Sunday, June 29, 2008

2 weeks to a lifetime

I finally got round to watching the highly anticipated silver screen presentation of Sex And The City, and am delighted to report that there were no disappointments. The scenes of New York, aerial views of Central Park, the Brooklyn Bridge, neighbourhoods in The Village are still and always will be magical. I reckon this is one of those chick-flicks that every single female,be them single, married, divorced, jilted, in the perfect relationship would be able to identify with. I say this with the greatest of confidence because the resounding theme throughout the movie was the on-going, lifelong search for that elusive phenomenon called LOVE, which brings me to my next point....

Love..... everybody wants to fall in love! Everybody wants to belong to someone else...to have their life mean something to someone else. But nothing is ever easy or simple with this thing called love. It isn't like the fairy tales.... or then again may be it is, the only difference is that in Cinderella and Snow White, we never hear of what happens after Prince Charming rescues the damsel in distress and kisses her as they ride off into the setting sun. Would our lives feel less lived in, less tangible, if we never found true love??

Love... they say it conquers all. John Lennon sang that "Love is All You Need". I used to believe that with all of my heart, but as the years glide by and I watch so many friends break up and break down, many not for the lack of love... I am beginning to question that ideal. Is love really enough??? Why is it that so many a time, people find the love of their lives, their soul mates.... but always end up having to say goodbye to it and inevitably end up settling for the next best thing???
I wish it were simple.

Love... it is a funny thing......I hope you all experience great love in your lives... you know, the stuff movies are made of.I hope you'll make a connection so imperfectly perfect with that one other person on this earth that it takes your breath away.
Maybe it lasts a day, 2 weeks....(and for the lucky ones, a lifetime).... but you would have had that euphoric flight, and it will always be apart of you... until the end of time.

Friday, June 27, 2008

Grey's gift

Tonight I recall a long and drawn out conversation once had a long time ago with a friend.A conversation that contrasted in opinions and beliefs.... one that did not draw resolve,only an amicable agreement to disagree.

Tonight, I remember one particular conflict-
He said: "There are NO such things as closed chapters!!
She said:"There has to be some form of closure to everything, where matters/feelings are neatly put away in a little box,kept shut!

Alas!

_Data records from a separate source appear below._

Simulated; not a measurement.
{"material": "Fm-3m InTe(111) on Pnnm InS(100)", "family": "metals on semiconductors and insulators", "design": {"substrate": "InS", "film": "InTe", "fit": 1}, "method": "One abrupt interface between two stoichiometric slabs in vacuum, at 0 K, with the film strained to the substrate. Indices are on the axes of each space group's standard setting. Each crystal was relaxed beforehand in r²SCAN+rVV10 in VASP. The learned potential PET-MAD ranked its faces and endings, and with D3 chose the arrangement, and but for magnetic metals and some other magnets set the film's thinning and inner displacements and each slab's far face, which DFT holds as they are. r²SCAN+rVV10 in our DFT code (PAW, 480 eV, dipole correction) relaxed up to 6 Å on each side of the interface, and the same atoms of each slab alone, for up to three pairs of endings. The values are those of the pair with the highest work of separation less the cost of its two cuts, which is the potential's less what the bare slabs gain in DFT. Band edges are those of the unstrained bulk crystals in HSE06, plus any spin–orbit shift from r²SCAN in VASP, lined up by the atoms' potentials in each slab's middle, and followed to the interface along any field there.", "check_against_measurements": {"summary": "The barriers were compared with published measurements on 249 pairs, whatever face was measured and with a pair's two barriers related by its measured gap, and were 0.45 eV off for electrons and 0.53 for holes (root mean square), with the largest misses on wide gaps. Their differences between two substrates under one metal beat predicting none, though for electrons only narrowly without the gaps of over 5 eV, but those between two metals on one substrate didn't: they were 0.44 eV off against 0.38, though 70% of those measured at 0.2 eV or more had the right sign. The works were compared with those of 62 pairs, mostly from liquid drops on ceramics or glass and then raised by 28% (the median by which the solid metals' calculated surface energies exceed their liquids' measured surface tensions), and were 0.76 J/m² too high on average, most of all on nitrides, SiC and diamond, and their differences were worse than predicting none (1.04 against 0.54 J/m²). The dipole is unchecked. Where two metals' barriers were calculated to differ by 0.65 eV or more, the measured difference was typically a third of that, so a ranking of metals is the calculation's, and may not hold in real contacts. The 25 electron barriers that were calculated at 0.6 eV or less, with 1.5 eV or more for holes, were 0.5 eV too low on average. About a fifth of the library was added after this comparison: most of its magnets, ordered alloys and semimetals, every crystal of over 24 atoms, and those with Pr, Nd or a noble gas. Eleven electron barriers with those metals, seven of them Cr's, were then 0.77 eV off, or 0.43 without Cr on BN, which was 2.2 eV too low. Three more were stopped unfinished.", "properties": {"electron barrier": {"bar": "missed, with an error in a change of substrate of 0.63 eV, against a bar of 0.40 and 1.31 for predicting no change", "least_change_taken_as_resolved": "0.65 eV"}, "hole barrier": {"bar": "missed, with an error in a change of substrate of 0.80 eV, against a bar of 0.40 and 1.71 for predicting no change", "least_change_taken_as_resolved": "0.8 eV"}}, "failed": {"a barrier's change between two metals on one substrate": "an error of 0.44 eV, against a bar of 0.40 and 0.38 for predicting no change", "work of separation": "an error in a change of 1.04 J/m², against a bar of 0.45 and 0.54 for predicting no change"}}, "known_limit": "Against measurements of liquid metals on crystals with a gap, this method's works of separation did worse than predicting no change. They are those of ideal, clean faces, and can be many times the measured ones, above all on diamond, SiC and nitrides.", "warnings": ["Nothing tests how far the two crystals would react in time, or whether this interface could be grown. Other faces, endings or oxygen contents can give very different values."], "caution": "Some of these results are doubtful; see the notes after them.", "substrate": {"formula": "InS", "space_group": "Pnnm", "lattice_lengths_A": [4.488, 10.7, 3.954], "face": "(100)", "cells_in_the_ending": 1, "outer_planes_before_relaxing": "S, In at 1.6 Å, S at 2.2 Å, In at 2.7 Å (the cut goes through a plane of S₂, and leaves it partly filled, with S)", "on_the_relaxed_bare_face": "each element's outermost atom lies at a depth of 0.0 Å for S and 1.3 Å for In", "hse06_gap_eV": 1.89, "r2scan_rvv10_gap_without_spin_orbit_coupling_eV": 1.48, "spin_orbit_coupling_included": true, "bare_ionisation_energy_eV": 7.29, "bare_electron_affinity_eV": 5.4}, "film": {"formula": "InTe", "space_group": "Fm-3m", "lattice_lengths_A": [6.197, 6.197, 6.197], "face": "(111)", "cells_in_the_ending": 1, "outer_planes_before_relaxing": "In, Te at 1.8 Å", "on_the_relaxed_bare_face": "each element's outermost atom lies at a depth of 0.0 Å for In and 1.8 Å for Te", "note": "The lattice lengths are the unstrained crystal's, and the bare levels the strained film's.", "bare_work_function_eV": 4.18}, "fit": "5 cells of InTe(111) on 2 of InS(100), with [1-21] along [001], in 84.6 Å² and 120 atoms; the film is strained by +4.2% and −2.3% in the plane and −0.9% along its normal", "values": {"electron_barrier_eV": 0.1, "hole_barrier_eV": 1.79, "work_of_separation_J_per_m2": 0.48, "shortest_distance_across_A": 2.45, "interface_dipole_eV": -1.32}, "standard_errors": {"electron_barrier_eV": 0.2, "hole_barrier_eV": 0.2, "interface_dipole_eV": 0.2}, "definitions": {"electron_barrier_eV": "The substrate's conduction edge less the Fermi level.", "hole_barrier_eV": "The Fermi level less the substrate's valence edge.", "work_of_separation_J_per_m2": "The energy to part the interface into two relaxed slabs, with the film still strained.", "shortest_distance_across_A": "The shortest distance between an atom of the substrate and one of the film.", "interface_dipole_eV": "How far joining raises the film's levels against the substrate's, from where a common vacuum level puts them.", "standard_errors": "Rough allowances for tied endings, a field in a slab, charge in r²SCAN's bands or a semimetal's gap on the k-mesh. They aren't statistical, and leave out the method's own error."}, "search": ["the learned potential PET-MAD, with D3's dispersion, relaxed 32 placings of 2 pairs of endings, and has a work of separation of 0.47 J/m² for this one", "InS ends, before relaxing and in one cell of its face, in S, In at 1.6 Å, S at 2.2 Å, In at 2.7 Å (the cut goes through a plane of S₂, and leaves it partly filled, with S)", "InTe ends, before relaxing and in one cell of its face, in In, Te at 1.8 Å"], "other_endings": ["in the same DFT with InTe ending in Te, In at 1.8 Å, which ranks 0.35 J/m² behind: electron barrier −0.06 eV, hole barrier 1.94 eV, dipole −0.32 eV and work of separation 0.14 J/m², with a bare work function of 5.03 eV for InTe and Te–S nearest across (its joined cell's furthest atom, of S, moved 0.86 Å; less sure, for charge in r²SCAN's own bands and a negative barrier)"], "bonding": "shortest distance across 2.45 Å (In–S, the film's atom first); contacts within 1.17 times their covalent radii and 0.7 Å of both atoms' shortest: In–S 3.5 per nm² at 2.45–2.80 Å, In–In 2.4 per nm² at 2.96–3.13 Å", "structure": {"cell_A": [[-7.909, 0.0, 0.0], [-3.954, -10.7, 0.0], [0.0, 0.0, 51.2]], "symbols": "S In S In In S S In In S S In In S S In In S S In In S S In In S S In In S S In In S S In In S In S S In S In In S S In In S S In In S S In In S S In In S S In In S S In In S S In In S S In In S In S Te In Te In Te In Te In Te In Te In Te In Te In Te In Te In Te In Te In Te In Te In Te In Te In Te In Te In Te In Te In", "substrate_atoms": 80, "positions_from_the_learned_potential_A": [[-7.9, -4.1, 6.58], [-5.93, -3.78, 7.92], [-5.93, -1.51, 9.07], [-5.94, -5.99, 9.78], [-7.91, -1.35, 10.62], [-7.91, -7.3, 10.79], [-7.9, -3.78, 11.44], [-7.91, -9.55, 11.92], [-5.93, -4.06, 13.05], [-5.93, -9.06, 13.48], [-5.93, -1.64, 13.65], [-5.93, -6.62, 14.13], [-7.91, -1.28, 15.25], [-7.91, -6.99, 15.73], [-7.91, -3.71, 15.9], [-7.91, -9.42, 16.37], [-5.93, -4.07, 17.5], [-5.93, -9.06, 17.97], [-5.93, -1.64, 18.14], [-5.93, -6.62, 18.62], [-7.91, -1.28, 19.74], [-7.91, -6.99, 20.22], [-7.91, -3.71, 20.38], [-7.91, -9.42, 20.86], [-5.93, -4.07, 21.98], [-5.93, -9.06, 22.46], [-5.93, -1.64, 22.63], [-5.93, -6.62, 23.1], [-7.91, -1.28, 24.23], [-7.91, -6.98, 24.71], [-7.9, -3.65, 25.01], [-7.91, -9.42, 25.33], [-5.91, -4.2, 26.5], [-5.94, -9.18, 26.95], [-5.77, -2.22, 28.01], [-6.02, -6.72, 27.58], [-7.66, -1.59, 29.63], [-7.95, -7.0, 29.19], [-8.13, -9.56, 29.57], [-5.96, -9.77, 30.98], [-3.95, -4.1, 6.58], [-1.97, -3.78, 7.92], [-1.97, -1.51, 9.07], [-9.89, -5.99, 9.78], [-3.95, -1.35, 10.62], [-3.96, -7.3, 10.79], [-3.95, -3.78, 11.44], [-3.96, -9.55, 11.92], [-1.97, -4.06, 13.05], [-9.89, -9.06, 13.48], [-1.98, -1.64, 13.65], [-9.89, -6.62, 14.13], [-3.95, -1.28, 15.25], [-3.95, -6.99, 15.73], [-3.95, -3.71, 15.9], [-3.95, -9.42, 16.37], [-1.98, -4.07, 17.5], [-9.89, -9.06, 17.97], [-1.98, -1.64, 18.14], [-9.89, -6.62, 18.62], [-3.95, -1.28, 19.74], [-3.95, -6.99, 20.22], [-3.95, -3.71, 20.38], [-3.95, -9.42, 20.86], [-1.98, -4.07, 21.98], [-9.89, -9.06, 22.46], [-1.98, -1.64, 22.63], [-9.89, -6.62, 23.1], [-3.95, -1.28, 24.23], [-3.96, -6.98, 24.7], [-3.91, -3.65, 25.03], [-3.98, -9.42, 25.33], [-1.93, -4.09, 26.59], [-9.9, -9.12, 26.94], [-1.79, -2.06, 28.07], [-9.9, -6.66, 27.58], [-3.81, -1.67, 29.54], [-4.01, -6.81, 29.15], [-3.86, -9.38, 29.41], [-9.96, -8.93, 31.33], [-8.15, -2.69, 44.62], [-6.74, -0.55, 43.27], [-2.02, -0.52, 41.12], [-8.53, -2.67, 39.47], [-7.21, -0.53, 37.7], [-1.79, -0.55, 35.98], [-8.71, -2.68, 33.95], [-7.13, -0.44, 32.43], [-4.2, -4.83, 44.62], [-2.79, -2.69, 43.27], [-5.97, -2.66, 41.12], [-4.58, -4.81, 39.47], [-3.26, -2.67, 37.7], [-5.83, -2.79, 35.84], [-4.54, -4.88, 33.84], [-3.27, -2.71, 32.25], [-4.2, -9.11, 44.62], [-2.79, -6.97, 43.27], [-5.97, -6.94, 41.12], [-4.58, -9.09, 39.47], [-3.26, -6.95, 37.7], [-5.81, -6.87, 35.94], [-4.43, -9.1, 34.32], [-2.29, -6.16, 31.51], [-8.15, -6.97, 44.62], [-6.74, -4.83, 43.27], [-2.02, -4.8, 41.12], [-8.53, -6.95, 39.47], [-7.21, -4.81, 37.7], [-1.98, -4.76, 35.87], [-8.33, -6.84, 34.13], [-7.11, -4.48, 31.77], [-4.2, -0.55, 44.62], [-6.74, -9.11, 43.27], [-9.92, -9.08, 41.12], [-4.58, -0.53, 39.47], [-7.21, -9.09, 37.7], [-9.72, -9.04, 35.95], [-4.53, -0.62, 34.07], [-7.02, -9.06, 33.06]], "relaxed_positions_A": [[-7.9, -4.1, 6.58], [-5.93, -3.78, 7.92], [-5.93, -1.51, 9.07], [-5.94, -5.99, 9.78], [-7.91, -1.35, 10.62], [-7.91, -7.3, 10.79], [-7.9, -3.78, 11.44], [-7.91, -9.55, 11.92], [-5.93, -4.06, 13.05], [-5.93, -9.06, 13.48], [-5.93, -1.64, 13.65], [-5.93, -6.62, 14.13], [-7.91, -1.28, 15.25], [-7.91, -6.99, 15.73], [-7.91, -3.71, 15.9], [-7.91, -9.42, 16.37], [-5.93, -4.07, 17.5], [-5.93, -9.06, 17.97], [-5.93, -1.64, 18.14], [-5.93, -6.62, 18.62], [-7.91, -1.28, 19.74], [-7.91, -6.99, 20.22], [-7.91, -3.71, 20.38], [-7.91, -9.42, 20.86], [-5.93, -4.07, 21.98], [-5.93, -9.06, 22.46], [-5.93, -1.64, 22.63], [-5.93, -6.62, 23.1], [-7.91, -1.28, 24.23], [-7.91, -6.99, 24.68], [-7.9, -3.65, 24.99], [-7.91, -9.43, 25.35], [-5.91, -4.18, 26.52], [-5.94, -9.16, 26.95], [-5.78, -2.13, 27.89], [-5.99, -6.7, 27.61], [-7.6, -1.69, 29.7], [-7.93, -7.03, 29.19], [-8.15, -9.58, 29.62], [-5.95, -9.76, 30.98], [-3.95, -4.1, 6.58], [-1.97, -3.78, 7.92], [-1.97, -1.51, 9.07], [-9.89, -5.99, 9.78], [-3.95, -1.35, 10.62], [-3.96, -7.3, 10.79], [-3.95, -3.78, 11.44], [-3.96, -9.55, 11.92], [-1.97, -4.06, 13.05], [-9.89, -9.06, 13.48], [-1.98, -1.64, 13.65], [-9.89, -6.62, 14.13], [-3.95, -1.28, 15.25], [-3.95, -6.99, 15.73], [-3.95, -3.71, 15.9], [-3.95, -9.42, 16.37], [-1.98, -4.07, 17.5], [-9.89, -9.06, 17.97], [-1.98, -1.64, 18.14], [-9.89, -6.62, 18.62], [-3.95, -1.28, 19.74], [-3.95, -6.99, 20.22], [-3.95, -3.71, 20.38], [-3.95, -9.42, 20.86], [-1.98, -4.07, 21.98], [-9.89, -9.06, 22.46], [-1.98, -1.64, 22.63], [-9.89, -6.62, 23.1], [-3.95, -1.28, 24.23], [-3.96, -7.0, 24.69], [-3.9, -3.65, 25.02], [-3.97, -9.44, 25.36], [-1.93, -4.07, 26.6], [-9.89, -9.1, 26.92], [-1.75, -2.07, 28.08], [-9.9, -6.64, 27.62], [-3.83, -1.68, 29.51], [-3.99, -6.86, 29.17], [-3.85, -9.46, 29.42], [-9.95, -8.88, 31.34], [-8.15, -2.67, 44.62], [-6.74, -0.53, 43.27], [-2.01, -0.5, 41.12], [-8.53, -2.65, 39.47], [-7.21, -0.51, 37.7], [-1.78, -0.48, 35.97], [-8.72, -2.66, 33.93], [-7.16, -0.35, 32.5], [-4.2, -4.81, 44.62], [-2.78, -2.67, 43.27], [-5.97, -2.64, 41.12], [-4.57, -4.79, 39.47], [-3.26, -2.65, 37.7], [-5.87, -2.79, 35.81], [-4.63, -4.83, 33.73], [-3.32, -2.63, 32.27], [-4.2, -9.09, 44.62], [-2.78, -6.95, 43.27], [-5.97, -6.92, 41.12], [-4.57, -9.07, 39.47], [-3.26, -6.93, 37.7], [-5.81, -6.83, 35.98], [-4.45, -8.98, 34.34], [-2.22, -6.09, 31.57], [-8.15, -6.95, 44.62], [-6.74, -4.81, 43.27], [-2.01, -4.78, 41.12], [-8.53, -6.93, 39.47], [-7.21, -4.79, 37.7], [-1.99, -4.73, 35.87], [-8.37, -6.78, 34.14], [-7.21, -4.45, 31.81], [-4.2, -0.53, 44.62], [-6.74, -9.09, 43.27], [-9.92, -9.06, 41.12], [-4.57, -0.51, 39.47], [-7.21, -9.07, 37.7], [-9.72, -8.99, 35.94], [-4.53, -0.57, 34.11], [-7.04, -9.02, 33.05]], "largest_force_eV_per_A": 0.045}, "notes_on_the_results": {"warnings": ["InS's bare levels, and so the dipole, are those of its partly filled plane, and may be far from a real surface's. So may the line-up, where the crystals hardly bond.", "The Fermi level has reached r²SCAN's own conduction band, whose carriers hold it back, so the barriers are less sure. The edges are read just behind the relaxed atoms.", "The joined cell has rearranged, moving an atom of In in InTe by 1.6 Å, and another search could end elsewhere."]}, "run_times": ["structure search with the learned potential PET-MAD and D3 (120 atoms): 178 s on 16 vCPUs (AMD EPYC).", "r²SCAN+rVV10 potentials and edges of a bulk crystal in our DFT code (8 atoms): 10 s on 16 vCPUs (Intel Xeon).", "HSE06 band edges of a bulk crystal in our DFT code (8 atoms): 8 s on 16 vCPUs (AMD EPYC).", "r²SCAN+rVV10 relaxation of a slab in our DFT code, 5 runs (40 to 120 atoms): 34 to 257 s each on 16 vCPUs (AMD EPYC).", "r²SCAN+rVV10 single point of a slab in our DFT code, 5 runs (40 to 120 atoms): 48 to 371 s each on 16 vCPUs (AMD EPYC)."]}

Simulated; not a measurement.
{"formula": "BaSr2(AsO4)2", "space_group": "R-3m", "property": "orbital make-up of the electronic states", "method": {"name": "r²SCAN, with Löwdin's projections of the states", "program": "our DFT code", "known_error": "In our tests on 61 crystals, our DFT code and VASP agreed within 0.05 eV on a centre and 1 point on a share nine times in ten, but another choice of orbitals often changes a share by 10 to 60% of itself, and typically moves a centre by 0.1 eV, or by 0.3 for an early metal's d and 0.7 for a metal's p."}, "notes": ["Our DFT code projects the states on free atoms' orbitals, made orthogonal by Löwdin's method, and our own script averages over energy, so counts and shares are approximate.", "A shell's centre is the mean energy of the middle 80% of its filled states, over all its element's atoms, and its marks are the means around their 10% and 90% points. Its count includes its share of the bonds, so a formally empty shell has one too.", "What a shell has below the lowest energy that is counted, as in the 2s bands of N, O and F, is left out, so its count can be short.", "Energies are from the valence-band top, and states are counted down to −12 eV, or −17 for Ba 5p and As 4s. A shell may have gaps between its marks, so its centre is a mean and needn't be a level. Weight in a distant band can pull a mark far out, and the centre too.", "The shares of the highest filled and the lowest empty state are means over any states that are degenerate with them. Those within 0.3 eV can differ, since a flatter band nearby can outweigh that state.", "The empty d shells of Ba and Sr are projected on for the shares, and not for the counts.", "The d shells of Ba and Sr are wide enough to take in part of the neighbours' states, so their weight in the filled states can be too high.", "These states are calculated without spin–orbit coupling, which would split Ba 5p.", "The remaining notes are on the crystal's structure and ground state.", "The gap in r²SCAN is typically 20 to 30% too narrow, by our tests."], "caution": "Some of these results are doubtful; see the notes after them.", "structure": {"cell": {"a": 5.638, "c": 20.449}, "sites": [["Ba", "3a", 0, 0, 0], ["Sr", "6c", 0, 0, 0.2048], ["As", "6c", 0, 0, 0.4092], ["O", "6c", 0, 0, 0.3265], ["O", "18h", 0.1629, 0.8371, 0.5625]], "relaxed_in": "r²SCAN", "starting_structure": "a calculated one, made by putting other elements into a structure from the Materials Project or the Crystallography Open Database and relaxing it with the learned potential PET-OMat"}, "values": {"filled_shells": {"Ba 5p": {"electrons_per_atom": 5.9, "centre_eV": -9.55, "lower_mark_eV": -9.6, "upper_mark_eV": -7.9}, "As 4s": {"electrons_per_atom": 0.5, "centre_eV": -7.41, "lower_mark_eV": -8.2, "upper_mark_eV": -7.3}, "As 4p": {"electrons_per_atom": 1.2, "centre_eV": -4.0, "lower_mark_eV": -4.5, "upper_mark_eV": -3.1}, "O 2p": {"electrons_per_atom": 5.1, "centre_eV": -1.69, "lower_mark_eV": -4.8, "upper_mark_eV": -0.3}}, "shares_within_0.3_eV_of_the_valence_band_top_percent": {"O 2p": 96, "Sr 4d": 1, "Ba 5d": 1, "the rest": 2}, "shares_within_0.3_eV_of_the_conduction_band_bottom_percent": {"O 2p": 18, "As 4s": 15, "Sr 4d": 1, "the rest": 65}, "shares_of_the_highest_filled_state_percent": {"O 2p": 98, "the rest": 1}, "shares_of_the_lowest_empty_state_percent": {"O 2p": 16, "As 4s": 15, "Sr 4d": 1, "the rest": 69}}, "ground_state": {"method": "r²SCAN", "program": "our DFT code", "energy_above_hull_meV_per_atom": 10, "magnetic_order": "none"}, "notes_on_the_results": {"notes": ["The highest energy at which Ba 5p holds most of the states is −9.39 eV, and the next band begins 1.45 eV above that.", "The rest of the states lies in shells that aren't named, such as most elements' outer s, or in no orbital, as between the atoms. At the conduction-band bottom it is so large that the named shells are a poor description. Most metals' empty p shells aren't projected on, so their neighbours' counts and shares take in part of that weight."]}, "run_times": {"this_property": ["Our DFT code, r²SCAN single point with density of states, 2 runs (13 atoms, 6×6×6 k-mesh, 12×12×12 k-mesh for the density of states): 14 to 15 s each on 16 vCPUs (AMD EPYC).", "Of these, the runs added for the analysis of the shells (methods run: r²SCAN) used 3.7 vCPU-minutes.", "Of these, the runs added for the analysis of the band edges (methods run: r²SCAN) used 4.0 vCPU-minutes.", "A calculation may also rest on runs that weren't added for it."]}}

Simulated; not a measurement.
{"material": "amorphous Ti₀.₆Si₀.₄O₂ on monolayer MoSe₂", "family": "amorphous insulators on monolayer channels", "design": {"channel": "MoSe2", "host": "Ti", "guest": "Si", "share": 0.4, "nitrogen": 0}, "what": "one periodic stack of amorphous Ti₀.₆Si₀.₄O₂ and monolayer MoSe₂, with two interfaces", "formula": "Mo12Ti26H8O90Se24Si17", "method": "A stack is periodic, with one perfect trigonal prismatic sheet of 12 formula units between the two faces of a film of the insulator. The film was melted and quenched alone by the learned potential PET-MAD, with every mass set to 25 u, and four hydrogens on each face, which extra anions balance (two H₂O in an oxide). Restraints kept it within 21 Å, the anions apart, and each hydrogen on an anion near its face. That potential, with D3's dispersion, laid the sheet on the film and set the stack's height. Then r²SCAN+rVV10 relaxed its atoms for up to about eight steps at Γ, and r²SCAN at one other k-point lined up the sheet and the film's middle by the potentials at their atoms. The insulator's edges are medians over 6 cells of the glass alone, which PET-MAD quenched and r²SCAN relaxed. They are from PBE0 with 1/ε∞ of exact exchange, in one snapshot of PET-MAD's zero-point and 300 K vibrations. The sheet is cut from the 2H crystal, as r²SCAN+rVV10 relaxes that. Its edges are the free sheet's in HSE06, each moved as spin–orbit coupling moves r²SCAN's. The code is our DFT code, but for the crystal, the spin–orbit shifts and the glass's ε∞, which are VASP's.", "check_against_measurements": {"summary": "This method failed its check, against 20 barriers for holes by photoemission on MoS₂ and WS₂ of one or more layers. A change of insulator was 1.31 eV off (root mean square), where 0.5 was allowed and predicting no change gives 1.28. The values were 1.0 eV off, and the worst, one each of TiO₂ and ZnO, 2.5 eV. Three changes of channel on silica were 0.95 eV off, against 0.57. Six conduction edges by internal photoemission were from 0.4 eV too low to 1.4 eV too high. These figures are from before hydrogen was tethered to the anions in the melt. The channel's gap, which the barrier for electrons subtracts, is unchecked, as are the density, the permittivity and the bonds.", "properties": {}}, "caveats": ["The barriers rest on the dipoles of the film's faces, which the potential and the assumed amount of hydrogen set, and the standard errors leave that out. The potential feels no long-range field, and nothing keeps a film unpolarised. So a stack's barriers are for the film's middle, between faces whose own can differ by 2 eV. An insulator that is grown on a sheet may meet it quite differently, and its screening of the sheet's gap isn't included.", "A stack has a gap if r²SCAN gives it over 0.3 eV at its one k-point. The others are averaged in, and the mean is unsound if they are the majority.", "By our own rule, a cell is partly crystallised if its cations' strongest Bragg peak is over half a perfect crystal's. Glassy ones have 0.15 to 0.4 of it, and some lie between.", "The hybrid's gaps of these glasses can miss those of real films by about 2 eV either way. Silica's is 9.9 eV against a measured 8.9 (Afanas'ev and Stesmans, 2000).", "The quick quench leaves defects in some films, such as molecules of water, or silicon with under four anions."], "this_stack": {"electron_barrier_ev": 0.702, "hole_barrier_ev": 3.618, "r2scan_gap_at_one_k_point_ev": 1.388}, "mean_of_all_stacks": {"electron_barrier_ev": 0.652, "hole_barrier_ev": 3.668, "percent_with_a_gap": 93.75}, "partly_crystallised": false, "strongest_bragg_peak_of_the_cations": 0.278, "closest_pair_across_without_hydrogen": {"atoms":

How ignorant and naive was I!!!

Tonight,as recent happenings of 2 weeks past trigger recollection of a particular thread in the tapestry of my life,one that spans the length of 10 years, I am slapped in the face by the stark fact that there are some chapters that can never be closed and that there are certain facets of life that will NEVER be simple, or neat, or just black and white.
...and for an individual who HATES THAT COLOUR,and doesn't know how to deal with the greyness in between, the slaps are on repeat!

With all that said however, I have to sheepishly admit (to resounding echoes of "I told you so"),that sometimes GREY IS GREAT!
Grey gave 2 people a chance at something pretty sweet and amazing. Something that was thought to have been lost forever, lost many years ago, amidst silence and fear. Don't get me wrong, I am still trying to find my footing as I tread this new ground.
Its scary as fuck, it has it's thrills,its lovely... its a bittersweet limbo that I find myself suspended in.

Grey can never be understood, or boxed into a definition, or cerebralized (if that's even a word). She plays an unfair game, where we will never be able to touch her, but she has us all wrapped around her finger. She is witch, angel, reality and fantasy. She force feeds us hope and faith, because lets face it, without that, we'd all drown!

For now, I am eternally grateful to Grey for her gift of possibility....a possibility that exploded into the perfect reality!

Wednesday, June 25, 2008

until sunrise

It is 2 in the AM, closing time, and she has lost most of her games of pool.... in style I might add, although there maybe parties who beg to differ.
They lay the cue sticks and the banter to rest, and head home.... only instead of home, life has other plans for 2 friends who are trying to make up for lost time.
In the early hours of the morning, a conversation that beheld many more conversations ensued.... atop the bonnet of a car, under the blanket of a cloudless sky, whose stars were drowned out by the scattered street lights of the neighbourhood.

Such conversations that pierced through the superficial were known to occur from time to time throughout the years, but this time round, it hit bone!

Its now 5.30, the sky is slowing waking up to another day, and heavy eyes yearning to escape into the solace of sleep force temporary goodbyes.

Moments like these come by only every so often, like Haley's comet... and even though there is a very real possibility that it may never happen again, what does it really matter?!

She was there, she lived that moment... all the way till sunrise!